From its inception, neuraLQX is guided by several simple but strict principles:

1. Physics-first, abstractions-second.: All abstractions, from graphs to solvers, exist to express physics cleanly. The framework is designed so that LQG objects (graphs, holonomies, constraints, operators) are the native building blocks.
2. Compatibility over duplication.: NetKet has an amazing suite of capabilities. We reuse as much of NetKet’s mature infrastructure as possible, but extend it only where LQG’s needs go beyond it. This means users can mix NetKet-native components (optimisers, samplers) with neuraLQX ones without friction.
3. Incremental realism.: We start from the Abelian \(U(1)^N\) sector, the “Abelian playground”, not because it is simple, but because it allows for fast iteration. Every API choice here is made with a clear path to the full \(SU(2)\) case in mind.
4. Transparency and reproducibility.: Every object (graph, operator, solver) is inspectable, serialisable, and meant to be logged. A simulation should be fully reconstructible from its logs.
5. Scalability and modularity.: The codebase is structured so that the same high-level abstractions, graphs, Hilbert spaces, solvers, can be reused for different levels of theory, from toy models to near-full LQG simulations.

What “variational LQG” means¶

The term variational loop quantum gravity refers to a new computational viewpoint: treating the physical Hilbert space of LQG as the target of a variational optimisation.

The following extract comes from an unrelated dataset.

First-principles data

CsGaSe2 (C2/c), In substituting for Ga, 1 in 8 by HSE06 hybrid DFT => substitutional energy 0.33 eV
BeO (P63/m, no. 176), neutral interstitial helium, 36-atom cell, Be-rich by PBEsol+D3(BJ) (remark: doubtful: it includes the strain energy of another functional's geometry) => defect formation energy 0.30 eV
Mg4IrCu(1 0 1) surface (P4/mmm, no. 123), 9.1 Å film by HSE03 => calculated energy band gap 0.00 eV
WIr5Al4 (P4/mmm, no. 123) by r2SCAN+D3(BJ)+SOC => density of states within about 0.2 eV of the Fermi energy 0.202 states/eV per atom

Instead of working with fixed basis states or explicit spin network sums, neuraLQX allows you to:

define a graph and Hilbert space consistent with a chosen truncation or cutoff,
express the quantum constraints (Hamiltonian, Gauss, diffeomorphism) as operators,
define a parameterised neural-network quantum state,
and train that state to minimise constraint expectation values or other physically motivated losses.

Symbolically:

\[|\psi_\theta\rangle = \arg\min_{\psi_\theta} \big[ \langle \psi_\theta | \hat{C}^2 | \psi_\theta \rangle + \lambda_\mathrm{penalty} \, \Phi[\psi_\theta] \big]\]

where \(\hat{C}\) denotes a constraint operator and \(\Phi\) optional penalties or regularisers (e.g., orthogonality, gauge averaging, or symmetry enforcement).

This allows LQG research to be phrased as optimisation problems on neural manifolds rather than purely symbolic constraint equations. It opens a door to quantitative experiments with quantum geometry.

Where neuraLQX fits in¶

neuraLQX is neither a toy simulator nor a black-box ML model. It is a research platform for the next generation of loop quantum gravity simulations.

The package currently serves three distinct but related goals:

Numerical experimentation: Provide a sandbox where researchers can implement and test new constraint forms, penalty terms, and ansätze.
Conceptual unification: Offer a shared language between LQG theorists and computational physicists, one that abstracts away technical details (sampling, JAX tracing, MPI) so they can focus on ideas.
Long-term infrastructure: Build the backbone for variational LQG, where future non-Abelian, graph-changing, and coupled models can live.

The path forward¶

Our philosophy does not end with the current release. We see neuraLQX as a living project that will evolve with its community and the needs of quantum gravity research. The road ahead includes:

moving from \(U(1)^N\) to full \(SU(2)\) support,
implementing dynamic (graph-changing) Hamiltonians and diffeomorphism constraints,
and enabling training over ensembles of graphs rather than a single one.

Ultimately, our goal is for neuraLQX to make variational LQG a mature and reproducible research programme, a space where neural methods are used not as black boxes, but as tools of understanding.